··· Source document ···
ROUGH DRAFT authorea.com/6902

# Question #1

A. First, we will put all of the $$S(u_i,u_j)$$ values into an array that keeps track of the two people and their similarity level. If there is $$n$$ people, the number of connections will be on the order of $$n^2$$.

Now, we can use counting sort to sort all of these values from the largest to smallest. To use counting sort, we have to make sure these two assumptions are satisfied first:

1. The values must be an integer (we know this because of how the problem is set up).

2. We must know the range of the numbers.

We can find the range of these numbers in linear time by looking through every single value, and keeping track of the max number (at the time). So, in linear time, we can find the max value. Then, we can use counting sort which also costs linear time, so in total, the time for the sort is $$n^2$$ (to find the max)$$+$$ $$n^2$$(to do the sort) = $$O(n^2)$$. Although it looks like it’s not, the efficiency is still linear.

Now, we take the largest value in our list and place those users into the same group. WE will use a graph data structure ot keep track of which nodes are connected to each other. This data structure will be explained in part b. The runtime for using this data structure is $$O(log^*(n))$$.

So when we find the max value from the list, we put these two values into the same group, and update the data structre. THen, we find the next highest value, and check if they are in the same group. If they are, move on to the next one, and if they aren’t, put them in the same group.

We also have a counter that starts at $$n$$ (number of users), and decrements each time, the two nodes are connected. WE stop once that counter equals $$k$$, because that will mean we have $$k$$ groups. So that means this program runs $$n-k$$ times, before we get $$k$$ groups, and then we can stop.

Runtime:

To sort this last of satisfaction levels: $$O(n^2)$$.

Using the data structure to keep track of which nodes are connected: $$O(log^*n)$$. We need to do this $$n-k$$ times.

Total Runtime: $$O(n^2+(n-k)log^*n) = O(n^2)$$

B. Explanation of the data structure sto keep track of which nodes are connected:

Now to keep track of the users that are in a connected component together, we will use a grpah. INitially, each user will have its own individual node and it will have one edge that points to itself. Then each node will have a rep value. If two nodes ahve the same rep value, it is part of the same connected compoenent. To find a node’s rep value, you have to follow the edges that leave the node, and when you searched all the edges, the node you get to, will be the rep value.
···
According to the draft on grouping users by similarity, which sorting algorithm is used to order the values from largest to smallest?
··· Records ···
Relaxed structures: Mn5Co6Ge

A uniaxial stress strained Mn5Co6Ge along [001]. Positive strain is tensile. Indices refer to the conventional cell of the ordered crystal (Immm). The atoms and the rest of the lattice relaxed, so that the only stress is the imposed one.

Mn5Co6Ge (Immm), -2% uniaxial strain along [001], spin-polarized, relaxed in PBEsol:
{"group": "Immm", "cell": {"a": 3.978, "b": 5.702, "c": 11.715}, "sites": [["Co", "4h", 0, 0.2533, 0.5], ["Co", "8l", 0, 0.2486, 0.1676], ["Ge", "2d", 0, 0.5, 0], ["Mn", "2a", 0, 0, 0], ["Mn", "4i", 0, 0, 0.3335], ["Mn", "4j", 0, 0.5, 0.3334]]}

Mn5Co6Ge (Immm), -2% uniaxial strain along [001], spin-polarized, relaxed in r2SCAN:
{"group": "Immm", "cell": {"a": 4.013, "b": 5.748, "c": 11.82}, "sites": [["Co", "4h", 0, 0.2517, 0.5], ["Co", "8l", 0, 0.2497, 0.1671], ["Ge", "2d", 0, 0.5, 0], ["Mn", "2a", 0, 0, 0], ["Mn", "4i", 0, 0, 0.3335], ["Mn", "4j", 0, 0.5, 0.3334]]}

Mn5Co6Ge (Immm), -1% uniaxial strain along [001], spin-polarized, relaxed in PBEsol:
{"group": "Immm", "cell": {"a": 3.977, "b": 5.669, "c": 11.835}, "sites": [["Co", "4h", 0, 0.253, 0.5], ["Co", "8l", 0, 0.2487, 0.1677], ["Ge", "2d", 0, 0.5, 0], ["Mn", "2a", 0, 0, 0], ["Mn", "4i", 0, 0, 0.3333], ["Mn", "4j", 0, 0.5, 0.3334]]}

Mn5Co6Ge (Immm), -1% uniaxial strain along [001], spin-polarized, relaxed in r2SCAN:
{"group": "Immm", "cell": {"a": 4.013, "b": 5.718, "c": 11.94}, "sites": [["Co", "4h", 0, 0.2514, 0.5], ["Co", "8l", 0, 0.2497, 0.1671], ["Ge", "2d", 0, 0.5, 0], ["Mn", "2a", 0, 0, 0], ["Mn", "4i", 0, 0, 0.3334], ["Mn", "4j", 0, 0.5, 0.3334]]}

Mn5Co6Ge (Immm), +1% uniaxial strain along [001], spin-polarized, relaxed in PBEsol:
{"group": "Immm", "cell": {"a": 3.976, "b": 5.611, "c": 12.074}, "sites": [["Co", "4h", 0, 0.2524, 0.5], ["Co", "8l", 0, 0.2488, 0.1678], ["Ge", "2d", 0, 0.5, 0], ["Mn", "2a", 0, 0, 0], ["Mn", "4i", 0, 0, 0.3331], ["Mn", "4j", 0, 0.5, 0.3334]]}

Mn5Co6Ge (Immm), +1% uniaxial strain along [001], spin-polarized, relaxed in r2SCAN:
{"group": "Immm", "cell": {"a": 4.013, "b": 5.665, "c": 12.182}, "sites": [["Co", "4h", 0, 0.2508, 0.5], ["Co", "8l", 0, 0.2497, 0.1672], ["Ge", "2d", 0, 0.5, 0], ["Mn", "2a", 0, 0, 0], ["Mn", "4i", 0, 0, 0.3331], ["Mn", "4j", 0, 0.5, 0.3333]]}

Mn5Co6Ge (Immm), +2% uniaxial strain along [001], spin-polarized, relaxed in PBEsol:
{"group": "Immm", "cell": {"a": 3.975, "b": 5.585, "c": 12.194}, "sites": [["Co", "4h", 0, 0.2522, 0.5], ["Co", "8l", 0, 0.2488, 0.1679], ["Ge", "2d", 0, 0.5, 0], ["Mn", "2a", 0, 0, 0], ["Mn", "4i", 0, 0, 0.3329], ["Mn", "4j", 0, 0.5, 0.3334]]}

Mn5Co6Ge (Immm), +2% uniaxial strain along [001], spin-polarized, relaxed in r2SCAN:
{"group": "Immm", "cell": {"a": 4.013, "b": 5.641, "c": 12.302}, "sites": [["Co", "4h", 0, 0.2506, 0.5], ["Co", "8l", 0, 0.2498, 0.1672], ["Ge", "2d", 0, 0.5, 0], ["Mn", "2a", 0, 0, 0], ["Mn", "4i", 0, 0, 0.333], ["Mn", "4j", 0, 0.5, 0.3332]]}

Mn5Co6Ge (Immm), +2% uniaxial strain along [001], other dimensions held, spin-polarized, relaxed in PBEsol:
{"group": "Immm", "cell": {"a": 3.977, "b": 5.639, "c": 12.194}, "sites": [["Co", "4h", 0, 0.2524, 0.5], ["Co", "8l", 0, 0.2487, 0.1679], ["Ge", "2d", 0, 0.5, 0], ["Mn", "2a", 0, 0, 0], ["Mn", "4i", 0, 0, 0.333], ["Mn", "4j", 0, 0.5, 0.3334]]}

Mn5Co6Ge (Immm), +2% uniaxial strain along [001], other dimensions held, spin-polarized, relaxed in r2SCAN:
{"group": "Immm", "cell": {"a": 4.013, "b": 5.691, "c": 12.302}, "sites": [["Co", "4h", 0, 0.2506, 0.5], ["Co", "8l", 0, 0.2498, 0.1672], ["Ge", "2d", 0, 0.5, 0], ["Mn", "2a", 0, 0, 0], ["Mn", "4i", 0, 0, 0.333], ["Mn", "4j", 0, 0.5, 0.3333]]}
Relaxed structures: AlN/Al0.0625Ga0.9375N on Al0.0625Ga0.9375N(0001)

Each layer is strained to the substrate's lattice, and an alloy is one quasirandom cell.

A superlattice of the two layers (Al25Ga23N48), relaxed in r2SCAN:
96
Lattice="6.354 0 0 -3.177 5.5027 0 0 0 30.2018" pbc="T T T"
N 3.177 1.833 0.646
N -1.588 4.586 0.646
N 1.588 4.586 0.646
N 0 1.834 0.651
Al 1.589 0.917 1.199
Al 4.765 0.917 1.199
Al 0 3.669 1.199
Al 3.177 3.668 1.196
N 1.589 0.917 3.091
N 4.765 0.917 3.091
N 0 3.669 3.091
N 3.177 3.668 3.089
Al 0 1.834 3.652
Al 3.177 1.834 3.652
Al -1.589 4.585 3.652
Al 1.589 4.585 3.652
N 0 1.834 5.542
N 3.177 1.834 5.542
N -1.589 4.585 5.542
N 1.589 4.585 5.542
Al 1.588 0.917 6.103
Al 4.765 0.917 6.103
Al 0 3.668 6.103
Al 3.177 3.668 6.102
N 1.588 0.917 7.992
N 4.766 0.917 7.992
N 0 3.668 7.992
N 3.177 3.668 7.992
Al 0 1.834 8.552
Al 3.177 1.834 8.552
Al -1.589 4.586 8.552
Al 1.588 4.586 8.552
N 0 1.834 10.441
N 3.177 1.834 10.441
N -1.589 4.585 10.441
N 1.589 4.585 10.441
Al 1.588 0.917 11.001
Al 4.765 0.917 11.001
Al 0 3.668 11.001
Al 3.177 3.668 11
N 1.589 0.917 12.89
N 4.765 0.917 12.89
N 0 3.669 12.89
N 3.177 3.668 12.89
Al 0 1.834 13.45
Al 3.177 1.834 13.448
Al -1.589 4.586 13.448
Al 1.589 4.586 13.448
N 0 1.834 15.34
N 3.177 1.835 15.341
N -1.589 4.585 15.341
N 1.589 4.585 15.341
Ga 1.589 0.917 15.976
Ga 4.765 0.917 15.976
Ga 0 3.669 15.976
Ga 3.177 3.669 15.978
N 1.589 0.917 17.936
N 4.765 0.917 17.936
N 0 3.669 17.936
N 3.177 3.669 17.94
Ga 0 1.834 18.558
Ga 3.177 1.833 18.562
Ga -1.587 4.586 18.562
Ga 1.587 4.586 18.562
N 0 1.834 20.516
N 3.177 1.832 20.525
N -1.586 4.587 20.525
N 1.586 4.587 20.525
Ga 1.585 0.919 21.15
Ga 4.769 0.919 21.15
Ga 0 3.665 21.15
Ga 3.177 3.669 21.141
N 1.553 0.938 23.116
N 4.801 0.938 23.116
N 0 3.627 23.116
N 3.177 3.669 23.096
Al 0 1.834 23.716
Ga 3.177 1.832 23.716
Ga -1.587 4.587 23.716
Ga 1.587 4.587 23.716
N 0 1.834 25.62
N 3.177 1.834 25.675
N -1.588 4.586 25.675
N 1.588 4.586 25.675
Ga 1.582 0.921 26.287
Ga 4.772 0.921 26.287
Ga 0 3.661 26.287
Ga 3.177 3.669 26.295
N 1.586 0.919 28.251
N 4.768 0.919 28.251
N 0 3.665 28.251
N 3.177 3.669 28.256
Ga 0 1.834 28.886
Ga 3.177 1.833 28.879
Ga -1.588 4.586 28.879
Ga 1.588 4.586 28.879
Relaxed surfaces of Mo2SeS3 (P3m1)

Miller indices refer to the conventional cell with roughly a = 3.2 Å, c = 13.1 Å. A slab's termination, or an adsorbate's site, needn't be the most stable one. Unless it was free, the lattice is the bulk crystal's, which may come from another functional.

A (0001) slab (2 Mo, 3 S and 1 Se atoms), relaxed in r2SCAN+rVV10 with the first 2 atoms held:
6
Lattice="3.1401 0 0 -1.5701 2.7194 0 0 0 23.7302" pbc="T T F"
S 0 1.813 10.372
S 0 0 13.212
S 0 1.813 7.238
Mo 0 0 8.803
Mo 0 1.813 14.77
Se 0 0 16.495

A (0001) slab (4 Mo, 6 S and 2 Se atoms), relaxed in r2SCAN+rVV10 with the first 6 atoms held:
12
Lattice="3.1401 0 0 -1.5701 2.7194 0 0 0 35.8346" pbc="T T F"
S 0 1.813 13.415
Mo 0 0 14.955
S 0 1.813 16.497
S 0 0 19.337
Mo 0 1.813 20.866
Se 0 0 22.565
S 0 0 6.936
Mo 0 1.813 8.491
Se 0 0 10.217
S 0 1.813 25.787
Mo 0 0 27.354
S 0 1.813 28.92

A (0001) slab (4 Mo, 6 S and 2 Se atoms), relaxed in r2SCAN+rVV10 with the first 6 atoms held:
12
Lattice="3.1401 0 0 -1.5701 2.7194 0 0 0 35.7772" pbc="T T F"
S 0 0 13.212
Mo 0 1.813 14.74
Se 0 0 16.44
S 0 1.813 19.337
Mo 0 0 20.877
S 0 1.813 22.419
S 0 1.813 6.963
Mo 0 0 8.529
S 0 1.813 10.095
S 0 0 25.546
Mo 0 1.813 27.101
Se 0 0 28.827

Relaxed structures: MgHf4S8

One point defect at a time was put into MgHf4S8: Hf vacancy (site 1 of 2); Mg-on-Hf antisite (site 1 of 2). The perfect cell has 26 atoms. Its lattice was held, and the atoms relaxed.

A neutral Hf vacancy (site 1 of 2) in MgHf4S8 (C2/m), 26-atom cell, relaxed in r2SCAN:
25
Lattice="0 -7.2007 0 -0.067 -3.6004 -6.22 12.4337 0 0.0141" pbc="T T T"
Mg 6.051 -7.348 -6.158
S 0.989 -9.077 -4.625
S 10.28 -7.189 -4.587
S 7.208 -5.479 -4.587
S 0.952 -5.31 -4.623
S 4.083 -3.489 -4.647
S 7.224 -8.955 -4.534
S 4.196 -7.173 -4.455
S 10.373 -3.595 -4.489
Hf 0.085 -7.145 -3.309
Hf 5.996 -3.651 -3.318
Hf 9.292 -8.971 -3.099
Hf 9.292 -5.433 -3.099
Hf 3.075 -1.844 -3.106
Hf 6.065 -7.145 -2.904
Hf 0.154 -3.651 -2.895
S 1.954 -7.173 -1.758
S 8.21 -3.595 -1.71
S 11.36 -1.754 -1.665
S 8.304 -7.189 -1.611
S 11.375 -5.479 -1.612
S 5.197 -5.31 -1.59
S 2.067 -3.489 -1.566
S 5.161 -1.876 -1.588
Mg 0.099 -0.147 -0.055

A neutral Hf vacancy (site 1 of 2) in MgHf4S8 (C2/m), 26-atom cell, relaxed in PBEsol:
25
Lattice="0 -7.0934 0 -0.0648 -3.5467 -6.1945 12.2552 0 0.0114" pbc="T T T"
Mg 5.949 -7.24 -6.148
S 0.975 -8.93 -4.614
S 10.141 -7.082 -4.587
S 7.117 -5.388 -4.599
S 0.975 -5.252 -4.596
S 4.016 -3.436 -4.65
S 7.126 -8.835 -4.544
S 4.102 -7.036 -4.452
S 10.233 -3.541 -4.49
Hf 0.074 -7.046 -3.258
Hf 5.913 -3.601 -3.296
Hf 9.159 -8.842 -3.089
Hf 9.159 -5.357 -3.089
···
Solution:
Counting sort.